A large part of the beginning is addressed to non-lawyers, so you'll probably find it skim-worthy. This has been sort of my pet project for the last year and a half, so I'd enjoy any comments/critique/discussion you come up with on the subject.

The short answer to your question is: Yes, I don't believe that coercive enforcement of contract breaches is proper, absent actual fraud (requiring a showing that the promise was never intended to kept at the time of contracting) and I don't believe that negligence tort awards should be enforced coercively, either. I'm open to the idea that reckless, knowing, or intentional conduct can be dealt with coercively, though I don't believe it must necessarily be so.
Gary Chartier said…
I completely agree that we need to understand any moral obligation arising from a contract as rooted in a “meeting of the minds.” And I'm suspicious of views in accordance with which the “objective meaning of the terms” should be enforced whatever the intent of the parties.

Your argument that a sensible property convention will limit the use of force in the resolution of contract disputes is elegant and intriguing. And the general approach of proceeding on the basis of convention here rather—than on the assumption that a single, just scheme of property rights can be generated from considerations related to self-ownership, or derived from an understanding of homesteading—seems exactly right.

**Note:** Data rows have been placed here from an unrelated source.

amorphous phosphorus tantalum lutetium oxide (Ta/(P+Ta+Lu) = 0.16, Lu/(P+Ta+Lu) = 0.1) was studied in ML-r2SCAN+rVV10 (remark: a learned potential made the glass), where its E-modulus equals 60 GPa. Within ML-r2SCAN+rVV10, amorphous B0.271C0.443N0.286:H (30 at.% H, mass density 3.254 g cm⁻³) (remark: a learned potential made the glass) is found to have an E-modulus of 587 GPa. Within ML-r2SCAN+rVV10, amorphous boron silicon aluminum oxide (Si/(B+Si+Al) = 0.18, Al/(B+Si+Al) = 0.14) (remark: a learned potential made the glass) is found to have an E-modulus of 37.7 GPa. Within ML-r2SCAN+rVV10, amorphous B-Fe-C (27 at.% Fe and 24 at.% C, balance B, mass density 1.436 g cm⁻³) (remark: a learned potential made the glass) is found to have an E-modulus of 125 GPa. amorphous zirconium titanium barium oxide (Ti/(Zr+Ti+Ba) = 0.33, Ba/(Zr+Ti+Ba) = 0.15) was studied in ML-r2SCAN+rVV10 (remark: a learned potential made the glass), where its E-modulus equals 106 GPa. amorphous Ta55Hf40Nb5 oxide was studied in ML-r2SCAN+rVV10 (remark: a learned potential made the glass), where its E-modulus equals 108 GPa. Within ML-r2SCAN+rVV10, amorphous SiAlON (25.9 at.% Si, 14.6 at.% Al, 31.6 at.% O and 28 at.% N) (remark: a learned potential made the glass) is found to have an E-modulus of 172 GPa. amorphous SiMgTaScON (35.62 at.% Si, 1.14 at.% Mg, 0.76 at.% Ta, 0.38 at.% Sc, 36.64 at.% O and 25.46 at.% N) was studied in ML-r2SCAN+rVV10 (remark: a learned potential made the glass), where its E-modulus equals 141 GPa. Within ML-r2SCAN+rVV10, amorphous Mo51Fe49 at 1.595 g/cm³ (remark: a learned potential made the glass) is found to have an E-modulus of 134 GPa. Within ML-r2SCAN+rVV10, amorphous ZrYON (25.7 at.% Zr, 13.8 at.% Y, 37.5 at.% O and 23 at.% N) (remark: a learned potential made the glass) is found to have an E-modulus of 131 GPa. amorphous B-C-F (34 at.% C and 28 at.% F, balance B, mass density 2.288 g cm⁻³) was studied in ML-r2SCAN+rVV10 (remark: a learned potential made the glass), where its E-modulus equals 198 GPa. amorphous potassium tin silicon oxide (Sn/(K+Sn+Si) = 0.44, Si/(K+Sn+Si) = 0.12) was studied in ML-r2SCAN+rVV10 (remark: a learned potential made the glass), where its E-modulus equals 49.7 GPa.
Neural-network predictions for materials that may not exist (not simulated directly).

crystal & space group & case & method & remark & result \\
\hline
BaCuO$_4$ & P$\bar{1}$, no. 2 & (011) slab, from the bulk band edges & ML-DFT-HSE06 & - & ionization potential 5.8 eV \\
TiMn$_7$Ca$_7$SrO$_{24}$ & R3m, no. 160 & Ti diffusion via vacancies, ion charge: 2, path: the easiest & ML-r²SCAN+U on a learned potential's paths & - & migration barrier 3.8 eV \\
RuNi$_4$In$_6$MnZr$_6$ & P$\bar{6}$2m, no. 189 & - & ML-DFT-r2SCAN & - & bulk modulus 126 GPa \\
F-43m ThNiSn(110) on I4/mmm BaO2(001) & - & - & ML-r²SCAN+rVV10 with HSE06 band edges & - & valence offset (film less substrate) 2.1 eV \\
NbH$_2$ on top of Si (111), with interfacial F & - & - & ML-DFT-r2SCAN & - & interface energy -0.3 J/m² \\
GaCo$_7$S$_{20}$ & Cm, no. 8 & (100) slab & ML-r²SCAN+rVV10 & - & surface energy 0.5 J/m² \\
Ru$_4$InMgC$_6$ & P4mm, no. 99 & - & ML-DFT-r2SCAN & - & formation energy 0.2 eV per atom \\
Al$_{0.8125}$Ga$_{0.1875}$As$_{0.6875}$P$_{0.3125}$/GaAs interface on a (001) In$_{0.375}$Al$_{0.625}$P substrate & - & - & ML-HSE06+SOC & this method failed a lab check & hole barrier from the first layer into the second -0.6 eV \\
Ir$_2$Ca$_3$O$_7$ & P2/c, no. 13 & neutral O vacancy (V$_{O}$), O-rich & ML-DFT-r2SCAN & - & formation energy 3.2 eV \\
LuAgSe2 & P42/mmc & interstitial Se & ML-r²SCAN with HSE06 band edges & further charges may be stable & transition level above valence band (+1/0) 0.1 eV \\
SrRb$_2$Te$_5$O$_{12}$ & Pbcn, no. 60 & (001) slab & ML-DFT-r2SCAN & - & ionization potential 5.3 eV \\
amorphous SiO$_2$/HfO$_2$ with a dipole layer of V oxide (3.6×10¹⁴ cations/cm²) & - & - & ML-DFT-r2SCAN & a learned potential made the glass; this method failed a lab check; the HfO2 is largely crystalline & threshold shift -0.23 V \\
TiTaW2 & Fm-3m & - & ML-DFT-r2SCAN & - & plasma frequency 7.7 eV \\
TiC on top of AlP (110) & - & - & ML-r²SCAN with HSE06 band edges & this method failed a lab check & electron barrier 0.5 eV \\
WHgO$_3$F$_2$ & Pmna, no. 53 & - & ML-DFT-r2SCAN & - & hole mass 2.8 m_e \\
β-AlGaO3/β-Al0.75In0.5Ga0.75O3 on β-Al1.5Ga0.5O3(−201) & - & - & an ML model of a dielectric-dependent hybrid+SOC & this method failed a lab check & electron barrier from the first layer into the second -0.9 eV \\
In (110) grown on Bi$_2$TeO$_6$ (010) & - & - & ML-r²SCAN+rVV10 & this method failed a lab check & work of separation 1.5 J/m² \\
YPtSb (100) on top of Sb$_2$S$_3$ (100) & - & - & ML-r²SCAN+rVV10 with HSE06 band edges & - & valence offset (film less substrate) 1.5 eV \\
Y2CaSi & P21/m & - & ML-DFT-r2SCAN & - & estimated band gap 0.0 eV \\
a-Se$_{50}$As$_{30}$Sb$_{14}$In$_6$ & - & - & ML-DFT-r2SCAN & a learned potential made the glass & static dielectric constant 18 \\
BiCoTi & F$\bar{4}$3m, no. 216 & - & ML-DFT-r2SCAN & - & static dielectric constant 33 \\
Y3Ni4Sn4 & P-62m & - & ML-DFT-r2SCAN & - & formation energy -0.6 eV per atom \\
MnCeGe$_2$ & Cmcm, no. 63 & - & ML-DFT-r2SCAN & - & shear modulus 47 GPa \\
Ir$_2$ScZr & Fm$\bar{3}$m, no. 225 & - & ML-DFT-r2SCAN & - & bulk modulus 190 GPa \\
Cs₂Pd₃UTe₆ & Fmmm, no. 69 & - & ML-r²SCAN+rVV10 & - & mean electron effective mass 1.0 electron masses \\
Ga$_2$PtCoO$_6$ & P4/ncc, no. 130 & - & ML-r²SCAN+U & without LO-TO splitting & highest zone-center phonon frequency 737 cm⁻¹ \\
Zn (10$\bar{1}$0) contact to 1L α-In$_2$Se$_3$ (tetrahedral In down) & - & - & ML-r²SCAN+rVV10 with HSE06 band edges & this method failed a lab check & electron barrier 0.2 eV \\
TaGaMnO$_6$ & P4$_2$nm, no. 102 & - & ML-r²SCAN+U & without LO-TO splitting & highest zone-center phonon frequency 844 cm⁻¹ \\
YMnO$_5$B & P2$_1$2$_1$2$_1$, no. 19 & - & ML-DFT-HSE06 & - & estimated band gap 3.2 eV \\
C$_7$H$_9$N$_2$O$_4$P & P$\bar{1}$, no. 2 & interstitial N (N$_{i}$) & ML-DD-RSH-CAM & further charges may be stable & transition level above valence band (0/-1) 3.8 eV \\
Ni & - & dilute limit of As doping & ML-DFT-r2SCAN & - & heat of solution from its element -0.3 eV \\
TiV4Mo3 & Pmmm & (111) surface & ML-RPBE & - & adsorption energy of S by RPBE -3.2 eV \\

I am inclined to disagree with Rothbard on, as it were, the other side: that is, I think a contract just is an enforceable promise, and that which promises are enforceable is largely a pragmatic judgment. But I don't think that my differences with Rothbard, or with you, need to be seen as crucial at this point. That is, if you're right about appropriate enforcement mechanisms, we can simply understand option #6 as enforceable only using non-coercive means. On Rothbard's own view, I think this option would probably pursuable coercively. But there is, in either case, an understanding of the contractual boycott that has some substance and that is consistent with the relevant theorist's overall view of coercion (whether yours or Rothbard's).

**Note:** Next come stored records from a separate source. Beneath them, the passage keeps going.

Machine-learning estimates for materials that may not exist (not calculations):

Crystal & Space group & Case & Theory & Remark & Result \\
\hline
CaCuSF & P4/nmm & H interstitial (H$_{i}$) & ML-r²SCAN with HSE06 band edges & further charges may be stable & trap level E$_{t}$ − E$_{v}$ (0/+1) 1.25 eV \\
KGaTeS & Cc & - & ML-r²SCAN+rVV10 & - & direction-averaged phonon thermal conductivity of the isotopically pure crystal at 300 K from the Boltzmann transport equation with r2SCAN 0.85 W/m-K \\
Au5N & P6/mmm, no. 191 & - & ML-PBEsol with spin–orbit coupling & - & electron-phonon resistivity at 300 K 20.8 μΩ cm \\
β-Ga$_{2}$O$_{3}$(100) covered by TaV$_{2}$ & - & - & ML-r²SCAN & - & specific interface energy γ$_{i}$ -1.38 J/m2 \\
Sr$_{8}$PdBi$_{5}$ & I$\bar{4}$ & - & ML-r²SCAN & - & modulus of elasticity in shear 15.8 GPa \\
Sr$_{3}$LaTe$_{4}$ & P4/mbm & - & ML-r²SCAN+rVV10 & - & plasma energy 2.46 eV \\
CaZnGa2 & Cmcm & - & ML-r²SCAN & - & modulus of elasticity in shear 37.1 GPa \\
BaMg2N2 & P-3m1 & (01-11) surface & ML-r²SCAN+rVV10 & - & ionization potential (IP) 2.56 eV \\
SrSnO$_{3}$/KTaO$_{3}$ on a (001) KNbO$_{3}$ substrate & - & - & an ML model of a dielectric-dependent hybrid with spin–orbit coupling & this method failed a lab check & valence band lineup (first layer measured from the second layer) -0.45 eV \\
Sr$_{2}$Ca$_{2}$Cu$_{3}$Pd & Pmm2 & - & ML-HSE & - & estimated bandgap 0.00 eV \\
amorphous Sn62Al20W18 oxide & - & - & ML-r²SCAN with HSE06's shift & a learned potential made the glass; this method failed a lab check & estimated Tauc band gap 3.49 eV \\
ZnS(001) covered by HfRu & - & - & ML-r²SCAN with HSE06 band edges & this method failed a lab check & φ$_{Bn}$ 0.90 eV \\
TaS$_{2}$/monolayer MoTe$_{2}$ & - & - & ML-r²SCAN+rVV10 & - & W$_{ad}$ (unrelaxed) 0.36 J/m2 \\
amorphous Al48As29Mg23 oxide & - & - & ML-r²SCAN & a learned potential made the glass & per-atom formation energy -2.74 eV atom⁻¹ \\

Again, I trust this conversation will continue.
quasibill said…
I'm probably much closer to your position than it initially appears. I now consider myself more of a "decentralist" than a pure libertarian (although that's because I don't think a libertarian end can be achieved in a manner other than decentralization).

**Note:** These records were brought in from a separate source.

Surrogate-model predictions for materials that may not exist (not simulated directly).

Calculations on ordered Sr$_{0.5}$Ca$_{1.5}$NiGe$_{2}$O$_{7}$ [P2$_{1}$/c] with ML-DFT-r2SCAN yield an electron effective mass of 0.5 electron masses.
With ML-DFT-r2SCAN, we obtain for amorphous K34Te39Si27 (remark: a learned potential made the glass) a static dielectric constant of 11.
With ML-r2SCAN+rVV10 with HSE06 band edges, we obtain for a PdSe$_{2}$(001)/TiO$_{2}$(101) [P4$_{2}$/mnm] stack a valence offset (film less substrate) of 2.2 eV.
With ML-r2SCAN+rVV10, we obtain for YCsAs$_{2}$Se$_{7}$ [C2] an electron effective mass of 0.5 electron masses.
With ML-DFT-r2SCAN, we obtain for amorphous AlSiTaO$_{x}$ (Al:Si:Ta = 54:25:21) (remark: a learned potential made the glass) a formation energy of -3.0 eV/atom.
Calculations on amorphous Si52La27B21 oxide with ML-r2SCAN+rVV10 (remark: a learned potential made the glass) yield a Young's modulus of 62 GPa.
With ML-r2SCAN+rVV10, we obtain for Y6MnZn2Te12 [P3m1] (remark: without LO-TO splitting) a highest zone-center phonon of 208 cm⁻¹.
With ML-HSE06 + spin-orbit coupling, we obtain for an In$_{0.3125}$Al$_{0.6875}$As$_{0.9375}$P$_{0.0625}$/AlAs heterostructure, pseudomorphic on InP(001) (remark: this method failed a lab check) a hole barrier from the first layer into the second of 0.1 eV.
Calculations on a stack with a mixed oxide of lead (75%) and carbon (25%) between amorphous SiO$_{2}$ and amorphous HfO$_{2}$ with ML-DFT-r2SCAN (remark: a learned potential made the glass; this method failed a lab check; the HfO2 is largely crystalline) yield a threshold shift of -0.89 V.
Calculations on Pd at infinite dilution in scandium [P6/mmm] with ML-DFT-r2SCAN yield a heat of solution from its element of -1.3 eV.
With ML-DFT-r2SCAN, we obtain for intermetallic Sc$_{3}$Nb$_{3}$Sn$_{2}$ [Pmm2] a predicted band gap of 0.0 eV.
With ML-r2SCAN+rVV10, we obtain for monolayer InSe on Sc(0001) a unrelaxed work of separation of 5.6 J/m².
With ML-DFT-HSE06, we obtain for antisite Al on the Se sublattice (AlSe) in ordered Al$_{0.25}$Ga$_{0.75}$CuSe$_{0.5}$S$_{1.5}$ [I$\bar{4}$2d] (remark: further charges may be stable) a transition level above valence band (+1/0) of 1.0 eV.
With ML-r2SCAN+rVV10, we obtain for the (110) surface of Ag$_{2}$TaNbTe$_{5}$ (silver tantalum niobium telluride) [Cmc2$_{1}$] a surface energy of 0.4 J/m².
With ML-r2SCAN+rVV10, we obtain for CuSr$_{4}$AsS$_{3}$ [P6$_{3}$/mmc] (remark: without LO-TO splitting) a highest zone-center phonon of 282 cm⁻¹.
Calculations on sodium trichloromercurate [R$\bar{3}$c] with ML-r2SCAN+rVV10 yield a hole mass of 2.0 m_e.
Calculations on amorphous Ga0.9Nb0.1O1.6 on monolayer MoS2 with ML-r2SCAN with hybrid band edges (remark: a learned potential made the glass; this method failed a lab check) yield an electron barrier of 0.5 eV.
Calculations on a substitutional Zn impurity at the Sc site (ZnSc) in Sr$_{2}$ScGaS$_{5}$ (strontium scandium gallium sulfide) [Cmc2$_{1}$] with ML-r2SCAN with HSE06 band edges (remark: further charges may be stable) yield a transition level above valence band (+1/0) of 0.6 eV.
With an ML model of a dielectric-dependent hybrid + spin-orbit coupling, we obtain for a β-AlGaO$_{3}$/β-Al$_{0.5}$In$_{0.25}$Ga$_{1.25}$O$_{3}$ heterostructure, pseudomorphic on β-Al$_{1.5}$In$_{0.5}$O$_{3}$($\bar{2}$01) (remark: this method failed a lab check) a hole barrier from the first layer into the second of -0.3 eV.
With ML-DFT-HSE06, we obtain for Ra$_{2}$LuRuO$_{6}$ (radium lutetium ruthenium oxide) [Fm$\bar{3}$m] an electronic permittivity of 5.3.
With ML-r2SCAN+rVV10, we obtain for GeAl3Te4 [R3m] a formation energy of -0.4 eV per atom.
Calculations on Ca$_{3}$Ba$_{3}$Sb$_{3}$O [Pbcn] (at 300 K) with ML-r2SCAN+rVV10 yield an isotopically pure lattice thermal conductivity of 1.9 W/(m K).
With ML-HSE06 + spin-orbit coupling, we obtain for an Al$_{0.625}$Ga$_{0.375}$As$_{0.9375}$P$_{0.0625}$/AlAs$_{0.8125}$Sb$_{0.1875}$ heterostructure, pseudomorphic on Al$_{0.3125}$Ga$_{0.6875}$P(001) (remark: this method failed a lab check) an electron barrier from the first layer into the second of -0.3 eV.
With ML-DFT-r2SCAN, we obtain for LiScZrO$_{4}$ (lithium scandium zirconium oxide) [Pmc2$_{1}$] a formation energy of -3.4 eV per atom.
With ML-DFT-r2SCAN, we obtain for Er$_{2}$Si$_{7}$Pd$_{4}$Ru$_{6}$ [P2/c] (remark: 4f levels left out) a predicted band gap of 0.0 eV.
Calculations on the Pb(110)/Bi$_{2}$Se$_{3}$ monolayer junction with ML-r2SCAN+rVV10 yield a unrelaxed work of separation of 0.5 J/m².
With ML-DFT-r2SCAN, we obtain for Sb at infinite dilution in indium metal [P6$_{3}$/mmc] a heat of solution from its element of 0.3 eV.
Calculations on intermetallic NbAu$_{4}$Pt$_{5}$ [P4/mmm] with ML-DFT-r2SCAN yield a predicted band gap of 0.0 eV.
Calculations on lithium niobate-structured LiNbO$_{3}$(11$\bar{2}$0) covered by Ru(0001) with ML-r2SCAN+rVV10 with HSE06 band edges yield an electron barrier of 1.2 eV.
With ML-DFT-r2SCAN, we obtain for Lu$_{3}$SbO$_{3}$ [C2/m] a static dielectric constant of 27.
Calculations on HfSiPb$_{3}$C$_{3}$F$_{32}$ [C2/c] with ML-r2SCAN+rVV10 yield a hole mass of 32 m_e.
Calculations on antisite O on the Cl sublattice (OCl) in Pr$_{5}$Si$_{2}$O$_{17}$S$_{3}$Cl [P$\bar{1}$] (in the growth that favours it most) with ML-r2SCAN with HSE06 band edges (remark: further charges may be stable) yield a formation energy with Fermi level in mid gap of 0.7 eV.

I still stick to my contract enforcement position as a sort of "meta" rule that applies as a background unless explicitly rejected by a given community (and therefore that community bears some burden of advertising what specifics they reject when outsiders visit).
Gary Chartier said…
The kind of “decentralism” you describe seems to me indistinguishable for useful purposes from what I mean when I talk about “panarchy” or “anarchy without adjectives.” That is, I think it’s much plausible (and, come to that, attractive) to envision a stateless society as one in which a thousand flowers bloom, in which a range of different legal systems and social norms are explored, than as one in which everyone magically agrees to endorse Rothbard’s Libertarian Code. It seems to me that there are limits on what counts as a just property system, and that some communities might well fall outside these limits. (That doesn’t mean I think outsiders ought to invade peaceful communities to alter their property rules!) But the limits are, I think, fairly capacious. If your proposed position would amount, effectively, to a baseline from which communities might be free to vary, I doubt we disagree about this cluster of issues in any way that matters. (Clearly, though, the issue of how moral suasion is used does matter a great deal to some people; cp. the conversation on my earlier post re. “Bargaining Power.”
Anonymous said…
"And I'm suspicious of views in accordance with which the “objective meaning of the terms” should be enforced whatever the intent of the parties."

I should think that holding contracts to the standard of the intent of the parties essentially destroys contracts. If contracting parties can simply deny that the interpretation represented their intent deep in their souls, then we would get nowhere fast. I think it makes a lot of sense to place some responsibility on people to understand the common legal treatment of their contract language. I think Long's discussion of Spooner in "Inside and Outside Spooner’s Natural Law Jurisprudence" makes this point very well but I also might be misunderstanding you.

"I am inclined to disagree with Rothbard on, as it were, the other side: that is, I think a contract just is an enforceable promise, and that which promises are enforceable is largely a pragmatic judgment."

I assume you are talking about Rothbard in Ch. 19 of The Ethics of Liberty. What aspect of it leads you to disagree?
Gary Chartier said…

I was reacting to the lengthy and very thoughtful essay to which quasibill linked. I understood one of his points to be that a subjective understanding of contracts, one in which the intentions of the parties determine their actual moral obligations, is preferable to a more objective account. I think he would agree (but I don’t want to speak for him, and I hope he will continue to contribute to this thread) that there are significant problems associated with the enforcement of contracts on a subjective view; but, as I understand his position, this fact is a reason, not for the replacement of a subjective by an objective standard, but for the refusal to use force to implement contracts at all, for the replacement of force with moral suasion as an enforcement mechanism.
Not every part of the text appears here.